__WORK REQUIRED__.
Use the blog post on tagging in normalized form to answer these questions.
1. Which three tables were in the schema the author originally sketched out?
2. How many times did adding a tag hit the database with the code generated by the LINQ-To-SQL designer?
3. What data type does the GetTaggedPosts procedure give for @TagName?

*** Opening PROVIDED PASSAGE ***

« Microblog: Advice of the Day
On Handling Spam »


Tagging in Normalized Form

No blog is 'Web 2.0' without tagging, so today I added tagging to the blog engine. I originally sketched out a 3-table normalized schema (Posts, Tags, Post_Tags_XREF) but then began to second-guess myself. I had heard that tags and relational databases are a difficult things to accomplish efficiently.

A bit of Google searching, and I saw that most people just cheated and used a "tags" column and full text search. For my little blog, I didn't want to use such a hacked approach, so I went with my original 3NF idea.

DB Schema

This is actually the entire schema for this site, it will just continue to grow organically as I add features.

My first approach was to import the new tag tables into the LINQ-To-SQL designer, but the designer does not seem to understand the concept of a reference table and generated some truly brain-dead code. Adding a tag caused it to hit the database seventeen times. Unacceptable.

So, I decided to move all of the tag code into stored procedures.

Getting tags for a post was very simple:

-- =============================================

-- Author:        Jonathan Holland

-- Create date: 2/7/2009

-- Description:    Gets Tags Associated to a Post

-- =============================================

ALTER PROCEDURE GetTags

    @PostID        BIGINT

AS

BEGIN   

    SET NOCOUNT ON;

 

    SELECT

        t.id,

        t.[Name]

    FROM

        Tags t,

        Post_Tag_XREF pt

    WHERE

        pt.PostID = @PostID AND

        pt.TagID = t.id;

END

It was simply a single inner join, this will be very fast.

Getting posts for a tag was a little more complex. I decided that I did not need to have multiple tag searching for my site. If I did, this would have have involved parsing the input string into a temp table and then joining against it...Probably slow.

However, for my needs, I won't need that, as I can get away with one tag to many posts:

-- =============================================

-- Author:        Jonathan Holland

-- Create date: 2/7/2009

-- Description:    Gets Posts Associated to a Tag

-- =============================================

ALTER PROCEDURE GetTaggedPosts

    @TagName    NVARCHAR(50)

*** Closing PROVIDED PASSAGE ***
*** Opening DATA ***

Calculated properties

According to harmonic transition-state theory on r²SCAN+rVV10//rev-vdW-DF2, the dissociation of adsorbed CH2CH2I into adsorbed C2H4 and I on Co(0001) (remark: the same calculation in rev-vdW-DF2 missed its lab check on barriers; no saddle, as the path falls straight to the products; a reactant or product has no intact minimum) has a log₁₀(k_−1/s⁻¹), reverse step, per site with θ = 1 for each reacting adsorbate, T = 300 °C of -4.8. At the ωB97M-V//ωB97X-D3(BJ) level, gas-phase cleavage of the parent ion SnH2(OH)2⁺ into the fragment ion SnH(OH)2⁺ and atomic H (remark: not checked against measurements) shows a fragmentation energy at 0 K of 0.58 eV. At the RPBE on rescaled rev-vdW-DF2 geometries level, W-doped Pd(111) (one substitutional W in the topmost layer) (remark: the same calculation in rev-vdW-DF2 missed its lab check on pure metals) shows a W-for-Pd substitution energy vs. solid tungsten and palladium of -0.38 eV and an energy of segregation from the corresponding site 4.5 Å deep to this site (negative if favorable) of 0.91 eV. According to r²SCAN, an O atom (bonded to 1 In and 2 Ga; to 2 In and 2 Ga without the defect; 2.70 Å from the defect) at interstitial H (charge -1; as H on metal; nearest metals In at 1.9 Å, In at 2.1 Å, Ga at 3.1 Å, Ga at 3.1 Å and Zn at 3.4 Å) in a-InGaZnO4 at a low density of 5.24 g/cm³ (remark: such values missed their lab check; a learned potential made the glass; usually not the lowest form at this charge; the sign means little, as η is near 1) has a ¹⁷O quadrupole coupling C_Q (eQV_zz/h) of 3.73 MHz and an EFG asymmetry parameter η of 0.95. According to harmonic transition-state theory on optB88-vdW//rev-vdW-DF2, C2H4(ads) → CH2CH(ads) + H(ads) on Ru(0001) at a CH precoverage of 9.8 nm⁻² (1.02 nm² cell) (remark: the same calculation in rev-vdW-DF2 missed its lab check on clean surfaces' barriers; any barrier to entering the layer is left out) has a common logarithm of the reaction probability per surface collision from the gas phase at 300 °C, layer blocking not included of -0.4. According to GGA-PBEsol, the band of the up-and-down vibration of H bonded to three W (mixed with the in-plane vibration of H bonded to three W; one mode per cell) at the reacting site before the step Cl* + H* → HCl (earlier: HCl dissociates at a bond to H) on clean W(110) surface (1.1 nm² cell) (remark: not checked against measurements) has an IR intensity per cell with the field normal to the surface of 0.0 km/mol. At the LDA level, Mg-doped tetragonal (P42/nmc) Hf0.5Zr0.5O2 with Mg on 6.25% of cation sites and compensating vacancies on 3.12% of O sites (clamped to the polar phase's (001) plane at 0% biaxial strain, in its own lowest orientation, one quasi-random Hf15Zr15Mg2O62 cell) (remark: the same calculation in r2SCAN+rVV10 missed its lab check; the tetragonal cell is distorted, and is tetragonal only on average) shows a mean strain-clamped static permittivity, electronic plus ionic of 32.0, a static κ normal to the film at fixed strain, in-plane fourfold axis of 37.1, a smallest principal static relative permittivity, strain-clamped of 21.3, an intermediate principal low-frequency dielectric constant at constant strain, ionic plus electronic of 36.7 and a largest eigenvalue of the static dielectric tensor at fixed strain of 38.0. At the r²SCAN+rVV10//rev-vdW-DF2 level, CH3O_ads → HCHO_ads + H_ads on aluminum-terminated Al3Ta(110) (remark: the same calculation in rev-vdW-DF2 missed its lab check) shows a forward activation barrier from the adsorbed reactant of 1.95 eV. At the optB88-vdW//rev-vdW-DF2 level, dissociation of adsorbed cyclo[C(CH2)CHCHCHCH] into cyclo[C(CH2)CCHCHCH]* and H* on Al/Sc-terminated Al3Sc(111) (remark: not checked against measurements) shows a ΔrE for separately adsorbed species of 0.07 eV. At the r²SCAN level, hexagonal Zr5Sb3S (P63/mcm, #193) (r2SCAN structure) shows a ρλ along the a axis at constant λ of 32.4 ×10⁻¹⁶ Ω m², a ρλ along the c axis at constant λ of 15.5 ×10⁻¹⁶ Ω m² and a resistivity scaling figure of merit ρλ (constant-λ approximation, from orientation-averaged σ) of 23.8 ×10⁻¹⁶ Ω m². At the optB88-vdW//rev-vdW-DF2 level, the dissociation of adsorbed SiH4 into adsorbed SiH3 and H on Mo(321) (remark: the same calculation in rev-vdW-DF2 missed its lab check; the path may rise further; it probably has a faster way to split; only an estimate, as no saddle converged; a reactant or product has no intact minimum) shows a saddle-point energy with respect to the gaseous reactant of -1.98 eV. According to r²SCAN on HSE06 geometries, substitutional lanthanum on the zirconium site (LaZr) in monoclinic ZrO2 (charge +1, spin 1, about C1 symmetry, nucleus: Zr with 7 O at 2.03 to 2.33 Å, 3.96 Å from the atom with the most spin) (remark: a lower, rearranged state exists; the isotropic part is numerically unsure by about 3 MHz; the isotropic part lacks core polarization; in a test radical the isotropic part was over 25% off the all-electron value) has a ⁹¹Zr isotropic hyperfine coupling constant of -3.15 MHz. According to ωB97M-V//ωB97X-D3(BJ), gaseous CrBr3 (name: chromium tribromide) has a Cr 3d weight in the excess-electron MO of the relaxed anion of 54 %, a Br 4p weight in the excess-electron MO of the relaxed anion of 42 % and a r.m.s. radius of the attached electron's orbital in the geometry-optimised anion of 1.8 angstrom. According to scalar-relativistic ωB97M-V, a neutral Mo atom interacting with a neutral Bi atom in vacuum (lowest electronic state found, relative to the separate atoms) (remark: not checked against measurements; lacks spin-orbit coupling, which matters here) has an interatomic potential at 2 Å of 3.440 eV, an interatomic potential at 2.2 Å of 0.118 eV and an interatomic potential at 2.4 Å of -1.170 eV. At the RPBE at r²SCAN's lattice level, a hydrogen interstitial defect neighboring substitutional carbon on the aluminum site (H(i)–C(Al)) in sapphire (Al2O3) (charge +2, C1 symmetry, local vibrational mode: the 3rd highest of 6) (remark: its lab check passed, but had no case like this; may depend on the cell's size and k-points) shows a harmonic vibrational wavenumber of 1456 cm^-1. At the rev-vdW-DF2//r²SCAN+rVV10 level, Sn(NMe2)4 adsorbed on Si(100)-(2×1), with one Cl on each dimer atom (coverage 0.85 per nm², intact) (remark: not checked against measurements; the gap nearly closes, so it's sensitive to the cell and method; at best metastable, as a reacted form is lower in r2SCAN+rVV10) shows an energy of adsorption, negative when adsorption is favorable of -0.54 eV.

*** Closing DATA ***

__WRITTEN REPLY__.
1. Posts, Tags and Post_Tags_XREF
2. Seventeen times
3. NVARCHAR(50)